According to the text on Liz (Stoutner) Laurence as mother of the bride, why did she never have a bridal gown of her own?
-------- Selected passage --------
1948: Liz (Stoutner) Laurence as mother of the bride

Sepia Saturday 394: Eleventh and last in a series on piecing together the origins of my maternal grandmother Elizabeth (Stoutner) Laurence’s fashion sense.

Mother of the Bride (1948). My maternal grandmother Liz (Stoutner) Laurence (c.) was eye-catching as Mother of the Bride at my parents’ wedding. With her are  (l.) my dad’s brother and Best Man William Francis Charboneau (Uncle Frannie) and (r.) my maternal grandfather Tony W. Laurence, the Father of the Bride. Scan by Molly Charboneau

In November 1948, my maternal grandmother Elizabeth (Stoutner) Laurence, 43, appeared at my parents’ wedding as Mother of the Bride in a dress to die for.

Liz never had a bridal gown of her own, since she and my grandfather eloped — so she seems to have compensated by pulling out all the stops for my mom Peg’s wedding with an eye-catching outfit that made her a standout in the wedding party.
-------- Source information --------
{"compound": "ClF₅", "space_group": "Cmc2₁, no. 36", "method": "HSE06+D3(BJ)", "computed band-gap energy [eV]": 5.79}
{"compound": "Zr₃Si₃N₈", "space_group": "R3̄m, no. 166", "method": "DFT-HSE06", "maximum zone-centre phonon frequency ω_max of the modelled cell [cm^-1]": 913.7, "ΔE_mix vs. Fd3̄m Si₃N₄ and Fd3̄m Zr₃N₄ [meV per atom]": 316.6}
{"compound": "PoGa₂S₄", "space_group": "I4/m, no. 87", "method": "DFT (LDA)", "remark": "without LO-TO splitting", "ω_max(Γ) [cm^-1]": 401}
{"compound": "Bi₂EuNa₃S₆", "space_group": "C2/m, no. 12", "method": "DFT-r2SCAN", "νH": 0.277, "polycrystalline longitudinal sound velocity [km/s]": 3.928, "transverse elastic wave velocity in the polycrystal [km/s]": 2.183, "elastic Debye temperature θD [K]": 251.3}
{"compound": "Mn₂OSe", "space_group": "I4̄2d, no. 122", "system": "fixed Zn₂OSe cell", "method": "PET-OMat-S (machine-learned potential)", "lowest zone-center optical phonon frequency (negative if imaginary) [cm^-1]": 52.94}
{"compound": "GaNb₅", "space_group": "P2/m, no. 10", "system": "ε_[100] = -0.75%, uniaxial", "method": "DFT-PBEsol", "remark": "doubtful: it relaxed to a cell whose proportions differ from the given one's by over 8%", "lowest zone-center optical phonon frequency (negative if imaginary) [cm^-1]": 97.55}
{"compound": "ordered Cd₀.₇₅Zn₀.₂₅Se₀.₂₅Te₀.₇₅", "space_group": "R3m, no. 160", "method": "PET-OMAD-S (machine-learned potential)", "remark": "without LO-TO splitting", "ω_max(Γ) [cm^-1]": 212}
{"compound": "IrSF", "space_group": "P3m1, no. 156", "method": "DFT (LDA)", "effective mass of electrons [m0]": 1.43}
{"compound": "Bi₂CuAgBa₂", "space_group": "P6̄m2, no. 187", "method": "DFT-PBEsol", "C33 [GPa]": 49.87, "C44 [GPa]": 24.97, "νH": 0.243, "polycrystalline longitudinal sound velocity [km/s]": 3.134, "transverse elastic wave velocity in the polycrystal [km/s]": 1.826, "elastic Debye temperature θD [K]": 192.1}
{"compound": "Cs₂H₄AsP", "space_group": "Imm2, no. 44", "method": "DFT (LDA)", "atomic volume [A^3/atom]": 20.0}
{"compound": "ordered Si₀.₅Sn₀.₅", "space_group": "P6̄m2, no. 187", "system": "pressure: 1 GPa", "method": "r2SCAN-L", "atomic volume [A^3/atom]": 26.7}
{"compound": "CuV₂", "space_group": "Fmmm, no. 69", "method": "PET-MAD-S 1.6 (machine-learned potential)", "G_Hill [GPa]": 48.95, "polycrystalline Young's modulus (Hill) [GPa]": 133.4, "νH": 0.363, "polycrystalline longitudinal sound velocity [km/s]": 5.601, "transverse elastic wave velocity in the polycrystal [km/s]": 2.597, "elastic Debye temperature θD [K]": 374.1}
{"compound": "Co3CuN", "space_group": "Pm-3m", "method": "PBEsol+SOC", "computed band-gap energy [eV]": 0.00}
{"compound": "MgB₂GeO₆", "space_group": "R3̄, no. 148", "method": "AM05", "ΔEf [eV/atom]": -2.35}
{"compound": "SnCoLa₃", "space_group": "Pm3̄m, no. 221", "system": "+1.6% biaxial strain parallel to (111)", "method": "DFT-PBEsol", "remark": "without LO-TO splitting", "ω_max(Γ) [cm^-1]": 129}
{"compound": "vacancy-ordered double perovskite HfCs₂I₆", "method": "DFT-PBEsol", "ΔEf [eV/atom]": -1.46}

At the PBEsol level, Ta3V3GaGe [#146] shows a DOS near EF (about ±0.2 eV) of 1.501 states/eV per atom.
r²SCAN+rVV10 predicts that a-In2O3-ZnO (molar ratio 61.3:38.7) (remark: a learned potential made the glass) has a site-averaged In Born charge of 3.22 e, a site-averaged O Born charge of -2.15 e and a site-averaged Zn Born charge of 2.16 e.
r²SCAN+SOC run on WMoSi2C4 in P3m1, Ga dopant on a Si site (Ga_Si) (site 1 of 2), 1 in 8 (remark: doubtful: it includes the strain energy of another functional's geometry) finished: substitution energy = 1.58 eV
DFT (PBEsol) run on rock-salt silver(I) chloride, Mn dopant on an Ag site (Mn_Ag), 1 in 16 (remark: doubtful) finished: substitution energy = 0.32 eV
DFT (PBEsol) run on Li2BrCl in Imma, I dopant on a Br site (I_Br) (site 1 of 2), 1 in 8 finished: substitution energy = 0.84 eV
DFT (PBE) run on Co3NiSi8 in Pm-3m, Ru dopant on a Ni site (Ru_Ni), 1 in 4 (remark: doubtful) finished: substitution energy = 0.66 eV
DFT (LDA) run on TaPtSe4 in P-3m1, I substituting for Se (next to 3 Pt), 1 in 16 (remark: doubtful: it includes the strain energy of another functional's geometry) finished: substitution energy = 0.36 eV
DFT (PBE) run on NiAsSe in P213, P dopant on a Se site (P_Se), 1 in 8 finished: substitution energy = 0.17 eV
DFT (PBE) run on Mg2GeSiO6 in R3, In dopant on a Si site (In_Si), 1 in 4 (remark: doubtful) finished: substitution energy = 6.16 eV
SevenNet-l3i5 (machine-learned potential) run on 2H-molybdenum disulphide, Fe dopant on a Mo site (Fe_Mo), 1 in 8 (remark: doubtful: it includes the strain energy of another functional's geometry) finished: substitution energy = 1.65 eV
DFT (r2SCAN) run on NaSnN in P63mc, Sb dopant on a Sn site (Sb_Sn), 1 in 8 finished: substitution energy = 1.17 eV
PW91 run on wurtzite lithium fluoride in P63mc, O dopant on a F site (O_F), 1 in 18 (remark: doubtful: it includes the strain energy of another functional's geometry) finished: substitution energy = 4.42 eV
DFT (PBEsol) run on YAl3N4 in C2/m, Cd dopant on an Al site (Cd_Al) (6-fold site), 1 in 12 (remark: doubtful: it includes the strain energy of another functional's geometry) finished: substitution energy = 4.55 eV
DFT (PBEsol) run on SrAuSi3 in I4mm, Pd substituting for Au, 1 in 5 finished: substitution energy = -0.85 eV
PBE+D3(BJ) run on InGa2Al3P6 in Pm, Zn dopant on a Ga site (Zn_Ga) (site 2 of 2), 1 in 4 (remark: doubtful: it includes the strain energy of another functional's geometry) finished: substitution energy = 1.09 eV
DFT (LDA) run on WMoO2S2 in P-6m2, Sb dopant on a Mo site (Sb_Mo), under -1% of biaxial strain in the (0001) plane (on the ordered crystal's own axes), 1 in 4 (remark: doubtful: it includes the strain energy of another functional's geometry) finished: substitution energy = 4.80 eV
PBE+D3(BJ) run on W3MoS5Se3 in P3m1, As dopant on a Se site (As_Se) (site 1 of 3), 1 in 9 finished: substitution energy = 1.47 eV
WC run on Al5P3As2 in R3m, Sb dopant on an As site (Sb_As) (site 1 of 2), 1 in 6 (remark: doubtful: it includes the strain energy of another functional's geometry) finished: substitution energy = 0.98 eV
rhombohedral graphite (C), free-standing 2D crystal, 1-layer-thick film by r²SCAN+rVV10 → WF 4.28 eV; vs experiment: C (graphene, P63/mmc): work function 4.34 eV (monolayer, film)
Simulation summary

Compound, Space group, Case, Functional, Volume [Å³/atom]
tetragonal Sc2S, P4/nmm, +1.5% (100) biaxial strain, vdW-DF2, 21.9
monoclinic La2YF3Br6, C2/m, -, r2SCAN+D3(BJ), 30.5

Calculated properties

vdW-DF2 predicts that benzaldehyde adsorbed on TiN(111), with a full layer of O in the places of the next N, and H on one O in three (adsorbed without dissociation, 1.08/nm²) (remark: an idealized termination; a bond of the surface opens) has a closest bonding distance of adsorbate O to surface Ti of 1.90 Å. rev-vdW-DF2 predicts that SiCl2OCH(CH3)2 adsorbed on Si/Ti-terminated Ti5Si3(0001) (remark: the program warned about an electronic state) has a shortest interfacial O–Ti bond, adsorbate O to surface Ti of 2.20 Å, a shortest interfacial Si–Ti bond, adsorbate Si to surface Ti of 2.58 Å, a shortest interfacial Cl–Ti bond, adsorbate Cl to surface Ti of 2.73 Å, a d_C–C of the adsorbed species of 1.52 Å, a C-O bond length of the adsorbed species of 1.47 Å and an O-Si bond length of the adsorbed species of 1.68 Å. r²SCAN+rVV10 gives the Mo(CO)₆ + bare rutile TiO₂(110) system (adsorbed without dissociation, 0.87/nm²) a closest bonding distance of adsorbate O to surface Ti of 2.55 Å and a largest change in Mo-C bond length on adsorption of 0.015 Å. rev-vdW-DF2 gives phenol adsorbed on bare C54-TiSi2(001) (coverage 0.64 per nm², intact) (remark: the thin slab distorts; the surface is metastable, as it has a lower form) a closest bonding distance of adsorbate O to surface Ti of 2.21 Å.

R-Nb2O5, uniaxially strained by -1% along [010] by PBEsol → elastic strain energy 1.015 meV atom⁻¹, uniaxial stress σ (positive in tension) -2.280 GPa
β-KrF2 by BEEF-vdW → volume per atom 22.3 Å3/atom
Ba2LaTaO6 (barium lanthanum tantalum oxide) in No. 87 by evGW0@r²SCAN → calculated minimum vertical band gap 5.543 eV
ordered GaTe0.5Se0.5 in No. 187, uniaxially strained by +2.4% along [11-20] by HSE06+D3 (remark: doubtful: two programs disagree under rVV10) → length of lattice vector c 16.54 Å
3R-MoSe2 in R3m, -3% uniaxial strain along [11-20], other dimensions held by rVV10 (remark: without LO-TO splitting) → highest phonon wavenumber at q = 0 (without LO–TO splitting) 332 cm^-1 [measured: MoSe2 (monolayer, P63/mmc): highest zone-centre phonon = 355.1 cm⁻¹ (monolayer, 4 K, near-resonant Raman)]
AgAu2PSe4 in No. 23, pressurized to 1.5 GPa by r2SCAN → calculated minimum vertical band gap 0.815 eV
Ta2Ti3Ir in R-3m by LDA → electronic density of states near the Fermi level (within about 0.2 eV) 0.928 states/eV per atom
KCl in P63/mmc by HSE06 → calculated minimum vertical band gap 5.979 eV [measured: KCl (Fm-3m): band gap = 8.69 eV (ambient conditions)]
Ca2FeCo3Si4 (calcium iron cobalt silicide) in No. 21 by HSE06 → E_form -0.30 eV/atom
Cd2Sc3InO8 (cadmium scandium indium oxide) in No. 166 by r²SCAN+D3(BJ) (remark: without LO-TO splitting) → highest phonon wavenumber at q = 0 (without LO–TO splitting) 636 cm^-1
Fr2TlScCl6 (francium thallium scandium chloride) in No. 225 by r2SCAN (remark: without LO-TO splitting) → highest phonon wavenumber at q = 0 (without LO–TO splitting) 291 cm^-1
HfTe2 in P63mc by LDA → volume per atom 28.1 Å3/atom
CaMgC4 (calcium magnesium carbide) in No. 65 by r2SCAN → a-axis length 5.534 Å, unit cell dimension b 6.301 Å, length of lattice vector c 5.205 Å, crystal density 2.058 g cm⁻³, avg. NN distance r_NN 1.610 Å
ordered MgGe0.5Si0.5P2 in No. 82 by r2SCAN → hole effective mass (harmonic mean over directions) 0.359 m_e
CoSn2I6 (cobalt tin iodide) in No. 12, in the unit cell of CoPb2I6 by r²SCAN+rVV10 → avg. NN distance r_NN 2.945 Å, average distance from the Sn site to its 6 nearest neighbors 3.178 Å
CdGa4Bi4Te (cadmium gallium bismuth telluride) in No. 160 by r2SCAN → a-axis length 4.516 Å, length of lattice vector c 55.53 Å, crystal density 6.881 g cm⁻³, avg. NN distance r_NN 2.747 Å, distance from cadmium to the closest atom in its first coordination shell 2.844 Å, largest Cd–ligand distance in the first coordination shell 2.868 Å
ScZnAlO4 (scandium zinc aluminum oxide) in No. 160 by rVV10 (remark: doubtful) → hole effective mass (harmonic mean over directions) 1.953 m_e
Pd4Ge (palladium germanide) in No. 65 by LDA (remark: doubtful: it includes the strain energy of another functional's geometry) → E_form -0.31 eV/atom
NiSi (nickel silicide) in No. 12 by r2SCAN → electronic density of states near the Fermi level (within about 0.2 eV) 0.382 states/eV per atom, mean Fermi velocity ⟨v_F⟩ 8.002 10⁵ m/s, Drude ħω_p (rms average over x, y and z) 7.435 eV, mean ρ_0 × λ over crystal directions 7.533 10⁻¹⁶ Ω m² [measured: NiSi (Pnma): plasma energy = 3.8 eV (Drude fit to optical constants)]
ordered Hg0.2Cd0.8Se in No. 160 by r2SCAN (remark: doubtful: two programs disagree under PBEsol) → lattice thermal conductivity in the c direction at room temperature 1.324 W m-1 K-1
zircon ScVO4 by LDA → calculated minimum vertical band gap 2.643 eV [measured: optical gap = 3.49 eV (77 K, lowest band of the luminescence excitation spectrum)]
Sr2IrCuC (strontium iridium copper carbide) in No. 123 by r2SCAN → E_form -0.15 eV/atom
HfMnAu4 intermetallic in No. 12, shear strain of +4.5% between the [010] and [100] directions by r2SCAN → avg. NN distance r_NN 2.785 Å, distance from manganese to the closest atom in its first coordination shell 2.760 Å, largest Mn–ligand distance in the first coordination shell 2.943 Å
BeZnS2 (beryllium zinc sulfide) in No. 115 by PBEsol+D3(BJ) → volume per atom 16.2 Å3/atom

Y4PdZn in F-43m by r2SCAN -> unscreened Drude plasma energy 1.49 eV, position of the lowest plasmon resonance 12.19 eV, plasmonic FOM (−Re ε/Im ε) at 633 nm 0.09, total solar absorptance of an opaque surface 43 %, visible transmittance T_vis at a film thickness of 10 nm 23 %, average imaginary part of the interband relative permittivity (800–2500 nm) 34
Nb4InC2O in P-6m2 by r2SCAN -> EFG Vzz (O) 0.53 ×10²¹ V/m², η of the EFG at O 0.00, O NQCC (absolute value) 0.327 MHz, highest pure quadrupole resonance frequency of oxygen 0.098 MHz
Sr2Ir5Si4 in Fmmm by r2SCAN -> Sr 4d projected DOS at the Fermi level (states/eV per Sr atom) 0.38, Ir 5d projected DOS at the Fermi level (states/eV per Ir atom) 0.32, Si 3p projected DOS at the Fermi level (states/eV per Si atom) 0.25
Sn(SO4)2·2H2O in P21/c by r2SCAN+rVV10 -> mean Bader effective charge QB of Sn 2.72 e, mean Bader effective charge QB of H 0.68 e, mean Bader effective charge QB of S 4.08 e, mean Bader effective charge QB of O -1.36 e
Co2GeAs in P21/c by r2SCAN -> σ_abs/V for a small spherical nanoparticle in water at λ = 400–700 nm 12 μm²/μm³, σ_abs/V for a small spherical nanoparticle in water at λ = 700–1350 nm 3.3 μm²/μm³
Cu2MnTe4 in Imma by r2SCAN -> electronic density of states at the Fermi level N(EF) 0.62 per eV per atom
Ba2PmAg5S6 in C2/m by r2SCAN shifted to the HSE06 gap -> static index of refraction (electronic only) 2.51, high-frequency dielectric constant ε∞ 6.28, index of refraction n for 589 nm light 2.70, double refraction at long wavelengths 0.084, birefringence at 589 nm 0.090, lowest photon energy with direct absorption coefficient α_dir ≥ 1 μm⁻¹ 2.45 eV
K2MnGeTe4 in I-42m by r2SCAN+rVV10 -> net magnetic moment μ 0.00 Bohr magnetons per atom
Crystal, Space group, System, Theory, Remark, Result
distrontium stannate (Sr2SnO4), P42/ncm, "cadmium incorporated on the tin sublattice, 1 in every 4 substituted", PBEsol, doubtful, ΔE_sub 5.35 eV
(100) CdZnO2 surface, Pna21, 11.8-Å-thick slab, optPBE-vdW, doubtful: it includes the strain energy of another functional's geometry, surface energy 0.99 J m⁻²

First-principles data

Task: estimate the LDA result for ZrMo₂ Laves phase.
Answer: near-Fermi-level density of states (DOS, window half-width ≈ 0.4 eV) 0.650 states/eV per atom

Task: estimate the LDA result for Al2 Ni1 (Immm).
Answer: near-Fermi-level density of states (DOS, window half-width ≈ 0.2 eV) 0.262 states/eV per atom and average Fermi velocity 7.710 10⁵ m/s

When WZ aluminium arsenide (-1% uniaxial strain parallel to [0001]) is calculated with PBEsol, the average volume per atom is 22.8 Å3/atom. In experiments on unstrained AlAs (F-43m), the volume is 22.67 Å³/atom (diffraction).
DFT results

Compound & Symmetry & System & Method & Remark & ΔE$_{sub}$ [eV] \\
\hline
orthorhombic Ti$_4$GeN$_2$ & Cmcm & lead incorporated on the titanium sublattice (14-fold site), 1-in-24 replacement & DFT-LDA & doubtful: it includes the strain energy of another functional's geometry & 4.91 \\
--------
— Solution —
She and Molly Charboneau's maternal grandfather, Tony W. Laurence, eloped.